We have grown used to these statement issuances and virtue signaling all over social media for the last 2 years, to the point of them being the norm and us being desensitised. Even small companies and independent professionals who would typically stay out of this, not because of not caring about the real issues but because of realising these practices are nothing but PR manouvres, have succumbed to these practice, as not doing so made them stick out like sore fingers.
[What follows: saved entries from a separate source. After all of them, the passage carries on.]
Predictions of a model fitted to DFT for known or invented materials (not simulated directly)

We ran ML-r²SCAN+rVV10 with HSE06 band edges on oxygen substituting for arsenic in Mg3As2 (P-3m1, no. 164) (remark: further charges may be stable) and found that its (0/+1) thermodynamic transition level above the valence band edge is 1.36 eV.
We ran ML-r²SCAN with HSE06 band edges on antisite aluminum on the strontium sublattice in Sr3AlP3 (Pnma, no. 62) (remark: further charges may be stable) and found that its (0/+1) thermodynamic transition level above the valence band edge is 1.45 eV.
When hydrogen substituting for tellurium in K2HgTe2 (Ibam, no. 72) is calculated with ML-HSE06 (remark: further charges may be stable), the (0/+1) thermodynamic transition level above the valence band edge is 1.06 eV.
When scandium substituting for copper in wurtz-stannite Cu2CdSiSe4 is calculated with ML-DD-RSH-CAM (remark: further charges may be stable), the (0/+1) thermodynamic transition level above the valence band edge is 1.86 eV.
When antisite carbon on the aluminum sublattice in Al5C3As (P63mc, no. 186) is calculated with ML-r²SCAN with HSE06 band edges (remark: further charges may be stable), the (0/+1) thermodynamic transition level above the valence band edge is 1.28 eV.
When fluorine substituting for selenium in MgSe (Fm-3m, no. 225) is calculated with ML-r²SCAN with HSE06 band edges (remark: further charges may be stable), the (0/+1) thermodynamic transition level above the valence band edge is 2.62 eV.
When palladium substituting for magnesium in MgCd7Te8 (F-43m, no. 216) is calculated with ML-r²SCAN+rVV10 with HSE06 band edges (remark: further charges may be stable), the (0/+1) thermodynamic transition level above the valence band edge is 0.15 eV.
When a palladium vacancy defect in Ba2PdO4 (P1, no. 1) is calculated with ML-HSE06 (remark: further charges may be stable), the (0/+1) thermodynamic transition level above the valence band edge is 0.64 eV.
We ran ML-r²SCAN with HSE06 band edges on erbium substituting for barium in BaV2O6 (Ccce, no. 68) (remark: further charges may be stable; 4f levels left out) and found that its (0/+1) thermodynamic transition level above the valence band edge is 2.84 eV.
When magnesium substituting for aluminum in InAlSb2 (I-42d, no. 122) is calculated with ML-r²SCAN with HSE06 band edges (remark: further charges may be stable), the (0/+1) thermodynamic transition level above the valence band edge is 0.01 eV.
When antisite sulfur on the rubidium sublattice in RbAg2SbS4 (P3221, no. 154) is calculated with ML-HSE06 (remark: further charges may be stable), the (0/+1) thermodynamic transition level above the valence band edge is 0.41 eV.
When nickel substituting for magnesium in MgBeS2 (I-42d, no. 122) is calculated with ML-r²SCAN with HSE06 band edges (remark: further charges may be stable), the (0/+1) thermodynamic transition level above the valence band edge is 0.64 eV.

During this same period I’ve seen a number of small brands on Instagram - businesses that manufacture locally and have a fairly transparent supply chain - being harassed by personal accounts. Harassed to change the names of their products (who were named after foreign cities and thus deemed an appropriation); coerced into “offering” their social media outlets to promote books and projects (either through victimisation and/or blackmailing) and pressured to disclose how much they gave away voluntarily as donations to charities (and to prove it with bank statements!). All this discounting miscellaneous unsolicited suggestions to spend money on assorted issues and measures who wouldn’t reward businesses in any way.
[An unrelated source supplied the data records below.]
Estimates, from a fitted model

For each compound: ML-estimated ΔH_f [eV/at.]; ML-estimated hardness [GPa]
Cd2PbSe4: -0.49 1.11
OsSn2: -0.01 3.79
PrFO: -4.16 5.5
Be3Ge6N10: -0.58 19.5
cubic LiCo2 (No. 227): 0.02 2.65
CdHBrO: -1.17 1.09
ScMn: -0.16 2.58
orthorhombic Ge0.06Pb0.94Cl2 (No. 62): -1.21 0.399
PH4ClO4: -1.42 0.72
SmGaO3: -3.09 10.1
Rb4HoTm3O8: -3.06 4.23
Rb2ReBr6: -1.23 0.86
indium(III) chloride (InCl3): -1.40 0.68
Zr0.8Hf0.2N: -1.95 18.6
rhombohedral Fe0.38Co1.62O3 (No. 167): -1.35 11.5
Sr3Ho4O9: -3.61 6.9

# Output of a DFT surrogate for possibly hypothetical materials (not calculations)

ML-r2SCAN meta-GGA gives Zr3GeCN in P-3m1 a plasma frequency ω_p of 3.77 eV.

According to ML-hybrid DFT (HSE06), C8H10 (space group P-1) has a predicted band gap of 4.66 eV.
At the ML-GW (G₀W₀@r²SCAN) level, Cd4OS3 (space group Pmn21) shows a predicted band gap of 1.98 eV.
At the ML-r²SCAN+rVV10 with HSE06 band edges level, a tetragonal CuBSe$_{2}$(101)/orthorhombic LiB$_{3}$O$_{5}$(210) junction shows a valence offset (film less substrate) of 4.39 eV.
According to ML-DFT (r2SCAN), RaSrCaWO$_{6}$ (space group P$\bar{1}$) has a mean electron effective mass of 0.98 electron masses.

Estimates, from a fitted model

Columns: ML-estimated atomic volume [Å³]; ML-estimated Debye temperature [K]; ML-estimated formation enthalpy [eV atom⁻¹]; ML-estimated bulk modulus [gigapascals]
Mg0.2In0.8B2 = 10.95 510 0.03 136
NaK8C4FO2 = 22.8 250 -0.92 23.7
WC3OS2Cl7 [Pc] = 23.7 150 -0.48 9.6
VTbSi = 19.03 330 -0.65 96
Sc6Mn23 = 14.35 410 -0.19 106
Ag2Ca(CO3)2 = 12.37 310 -1.58 71
KH4C6OF = 11.27 280 -0.44 14.6
hexagonal YbBiGa [P6_3mc] = 27.1 170 -0.65 47.9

Surrogate-model predictions for possibly hypothetical materials (not first-principles results)

ML-GGA-PBEsol run on V2FePtN (No. 123) finished: electron-phonon resistivity at 300 K = 31.3 μΩ-cm
ML-r²SCAN run on ScTi3Ga2B6 (P63/mcm) finished: electron-phonon resistivity at 300 K = 19.2 μΩ-cm
ML-r²SCAN run on BaRh (No. 62) finished: electron-phonon resistivity at 300 K = 79 μΩ-cm
ML-r²SCAN run on PrPtSb2 (No. 63) finished: electron-phonon resistivity at 300 K = 39.7 μΩ-cm
ML-r²SCAN run on YAuSb2 (No. 129) finished: electron-phonon resistivity at 300 K = 27.6 μΩ-cm
ML-r²SCAN run on ZrSc3CrMoN6 (No. 38) finished: electron-phonon resistivity at 300 K = 70 μΩ-cm
ML-r²SCAN run on Ti4CuCd (P4/mmm) finished: electron-phonon resistivity at 300 K = 36.7 μΩ-cm
ML-r²SCAN run on Y3Hf17B3N15 (Pmm2) finished: electron-phonon resistivity at 300 K = 35.0 μΩ-cm
ML-r²SCAN run on TiC (No. 225) finished: electron-phonon resistivity at 300 K = 12.1 μΩ-cm
ML-r²SCAN run on SmMg3Ge (No. 129) finished: electron-phonon resistivity at 300 K = 22.7 μΩ-cm
ML-r²SCAN run on BaLaAu2 (Pmn21) finished: electron-phonon resistivity at 300 K = 79 μΩ-cm
ML-r²SCAN run on Mg3Sc9Ag4Rh (P4/mmm) finished: electron-phonon resistivity at 300 K = 50 μΩ-cm
ML-r²SCAN run on NaMo8In (No. 129) finished: electron-phonon resistivity at 300 K = 33.4 μΩ-cm
ML-r²SCAN run on AgSb3 (P-6m2) finished: electron-phonon resistivity at 300 K = 17.3 μΩ-cm
ML-r²SCAN run on YRu2Al2N (No. 123) finished: electron-phonon resistivity at 300 K = 29.2 μΩ-cm
ML-r²SCAN run on Sc2TiMn3N6 (No. 128) finished: electron-phonon resistivity at 300 K = 60 μΩ-cm
ML-GGA-PBEsol run on Mg6Ni12C2N (No. 123) finished: electron-phonon resistivity at 300 K = 36.8 μΩ-cm
ML-PBEsol with spin–orbit coupling run on PtGeAsSn (No. 160) finished: electron-phonon resistivity at 300 K = 26.6 μΩ-cm
ML-GGA-PBEsol run on Fe4Rh5 (I4/mmm) finished: electron-phonon resistivity at 300 K = 16.9 μΩ-cm
ML-r²SCAN run on Ca8Hf3Ir4N3 (No. 119) finished: electron-phonon resistivity at 300 K = 47 μΩ-cm
ML-r²SCAN run on Cu6N5As (No. 12) finished: electron-phonon resistivity at 300 K = 41.2 μΩ-cm
ML-PBEsol with spin–orbit coupling run on Ni3In (No. 221) finished: electron-phonon resistivity at 300 K = 12.4 μΩ-cm
ML-r²SCAN run on SrRu2As2 (No. 139) finished: electron-phonon resistivity at 300 K = 29.2 μΩ-cm
ML-r²SCAN run on La9Mg2Sc3As14 (No. 166) finished: electron-phonon resistivity at 300 K = 76 μΩ-cm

ML-r2SCAN predicts that the (100) surface of Sr3BaO4 (I-43m) has a surface formation energy of 0.53 J/m^2. ML-HSE06 predicts that a LaMgAgAs2(001) slab (P-1, #2) (from the bulk band edges) has a VBM depth below vacuum of 4.45 eV. ML-r2SCAN+U gives CaP2O4 (Fd-3m, #227) (for T = 300 K) a phonon thermal conductivity of the isotopically pure crystal of 2.85 W/mK. ML-r2SCAN predicts that the point defect V_{La}^{0} in La7CO10 (P-1, #2) (La-rich regime) has a formation energy of 6.64 eV.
According to an ML model of a dielectric-dependent hybrid + spin-orbit coupling, the KTa₀.₇₅Sb₀.₂₅O₃/lead hafnate heterojunction, (001) orientation, at the in-plane lattice constant of KNbO₃ (remark: this method failed a lab check) has a valence band discontinuity ΔEv (positive if higher in KTa₀.₇₅Sb₀.₂₅O₃) of -1.10 eV.
According to an ML model of a dielectric-dependent hybrid + spin-orbit coupling, the YLuO₃/sodium antimonate heterojunction, (001) orientation, at the in-plane lattice constant of Ca₀.₅Pb₀.₅Zr₀.₅Ge₀.₅O₃ (remark: this method failed a lab check) has a valence band discontinuity ΔEv (positive if higher in YLuO₃) of 1.18 eV.
According to an ML model of a dielectric-dependent hybrid + spin-orbit coupling, the SrTi₀.₇₅Ge₀.₂₅O₃/sodium tantalate heterojunction, (001) orientation, at the in-plane lattice constant of LaAl₀.₂₅In₀.₇₅O₃ (remark: this method failed a lab check) has a valence band discontinuity ΔEv (positive if higher in SrTi₀.₇₅Ge₀.₂₅O₃) of 0.35 eV.
At the ML model of a dielectric-dependent hybrid + spin-orbit coupling level, the LaAl₀.₂₅Sc₀.₇₅O₃/potassium metaantimonate heterojunction, (001) orientation, at the in-plane lattice constant of La₀.₅Y₀.₅Ga₀.₂₅Sc₀.₇₅O₃ (remark: this method failed a lab check) shows a valence band discontinuity ΔEv (positive if higher in LaAl₀.₂₅Sc₀.₇₅O₃) of 0.38 eV.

| crystal | symmetry | functional | remark | result |
|---|---|---|---|---|
| amorphous Hf79La8Ga13 | - | ML-r²SCAN | a learned potential made the glass | mass density (ρ) 12.37 g cm⁻³ |
| non-crystalline Te46As27Ge18Se9 | - | ML-HSE | a learned potential made the glass | estimated band gap (tail states excluded) 1.45 eV |
| amorphous Ti85N15 | - | ML-r²SCAN | a learned potential made the glass | mass density (ρ) 4.65 g cm⁻³ |
| cadmium(0001) on top of Zr-terminated orthorhombic perovskite-type calcium zirconate (010) | - | ML-r2SCAN+rVV10 with HSE06 band edges | - | n-SBH 2.02 eV |
| Mg3TeS2 | Cc | ML-r²SCAN | - | isotopically pure average lattice thermal conductivity at room temperature (r2SCAN, BTE) 9.0 W/mK |
| a-ZrO2 with a Ca3W metal gate, with 4.5 O/nm² at the interface | - | ML-r²SCAN | a learned potential made the glass | work of separation W_sep without relaxation 3.50 J m-2 |
| rhombohedral BeAlSbS | R3m | ML-r²SCAN | - | isotopically pure average lattice thermal conductivity at room temperature (r2SCAN, BTE) 21.7 W/mK |
| non-crystalline Ta2O5/Al2O3-doped SiO2 (7.9 mol% Ta2O5 and 5.1 mol% Al2O3) | - | ML-r²SCAN | a learned potential made the glass | estimated E_g (with band tails) 4.00 eV |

However harassment isn’t just reserved to companies big and small - I have seen illustrators, comic artists and animators being accused of seing the world through binary lens and not being “allies” (comment on a story about two cats, the plot was decisively feline); of not promoting racial and body diversity (the evil illustrator in question painted all humanoid caracters in the same colour) and even of using social movements as an excuse to create art and grow their portfolios (in Portugal we say "arrested for having a dog and arrested for having none").

Yet despite all this pettiness, social media activism isn’t inherently a bad thing.

It could be a driving force for positive change in the world; assuming those who demand change were right and reasonable in their demands, open to dialogue and did their share as consumers instead of assigning blame to companies while keeping buying from them.

Unfortunately divide and strong emotions sell or, in Instagram’s case, drive engagement up. The fresher an issue is and the more voices echo it, the higher engagent rises keeping people on the platform - and the longer they stay there the more adds they see. Keeping users in an information bubble tailored to their own interests, prejudices and spiced up with the latest inflamatory content is something in Social Media’s best interests, regardless of how detrimental it is to ours. Nowadays in order to thrive on Instagram you must feed the algorythm this type of cocktail - either that or accept being hidden.


I was never an Instagram sensation but like many creatives I relied on my presence there to be found by clients I didn’t know existed and therefore would never reach. This is now gone. There is no shortage of social media managers out there saying that situations like mine can still be salvaged, that all I would need to do would be posting consistently and creating reels and stories.

Yet like many other professionals, I know my target and I know for sure that it is not glued to the phone wasting hours watching reels in the hopes of finding a designer. I also know that I like (and it makes sense in my case) to post curated content and that if I am to create 3 pieces of this type of content every week I will not have time for the work that truly matters.

The truth now is simply that social media no longer serves me. So I must ask: Does it still serve you?